Thermal properties of the samples were investigated using a METTLER TOLEDO STARe System differential scanning calorimeter (DSC) (Mettler-Toledo (Switzerland) GmbH, Greifensee, Switzerland). A 20 μL aluminum pan with a lid, recommended for thin films, was used. The sample was heated from 25 °C to 200 °C at a rate of 30 °C/min under a nitrogen flow rate of 50 mL/min. The degree of crystallinity (Xc) was calculated using the following equation:
Xc (%) = [(ΔHm − ΔHcc) × 100%] × (w × ΔH0m)−1
where ΔHm and ΔHcc are the melting and cold crystallization enthalpies, and ΔH0m is the heat fusion for a 100% crystalline polymer (93.1 J/g for PLA [40] and 110.3 J/g for PBS [41], respectively). The variable w represents the weight fraction of PLA and PBS.

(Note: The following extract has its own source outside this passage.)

Simulation summary

Sr2CuRuO6 (Cm) / HSE / computed direct band gap: 1.42 eV
Cr3TeI6Cl (P3m1) / r²SCAN+U+rVV10 / distance to the convex hull: 27 meV atom⁻¹ / ρ_calc: 5.25 g cm⁻³ / formation energy per atom including spin-orbit coupling: -0.605 eV/atom
monoclinic La₃Ir₄Ga₇ (No. 12) / r²SCAN / width of the photon-energy range with hyperbolic dispersion: 0.00 eV / mean interband ε″ (800–2500 nm): 44
NiFe2S4 (Fd-3m) / r²SCAN / n(Ni 3d) per atom summed over filled states: 8.7 / EF-referenced center of mass of the occupied Ni 3d partial DOS: -2.12 eV / n(Fe 3d) per atom summed over filled states: 6.6 / EF-referenced center of mass of the occupied Fe 3d partial DOS: -2.84 eV / n(S 3p) per atom summed over filled states: 4.5 / EF-referenced center of mass of the occupied S 3p partial DOS: -4.58 eV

The PLA/PBS and PLA/PBS/SA precursor sheets and films were cut into pieces measuring 2 cm in length and 1 cm in width. The 2D-WAXD measurements were conducted at Beamline BL1.3W at the Siam Photon Laboratory of the Synchrotron Light Research Institute (SLRI), Nakhon Ratchasima, Thailand. The X-ray beam was generated with an energy of 9 keV and a wavelength of 1.38 Å. Data collection was performed using a Rayonix LX170HS detector with an exposure time of 420 s. The detector was positioned 163.82 mm from the sample. The WAXD patterns were analyzed using an in-house developed Matlab-based data-processing program called SAXSIT (V.4.47). The 2D-WAXD patterns were integrated along the equatorial direction to obtain 1D-WAXD profiles, and the crystallite size (<L>) was calculated using the Scherrer equation [42]:
<L> = (K × λ) × (FWHM × cos θ)−1
where K is the shape factor, typically 0.9, FWHM is the full width at half maximum of the identified diffraction peak (in radians), and θ is the Bragg angle (in degrees).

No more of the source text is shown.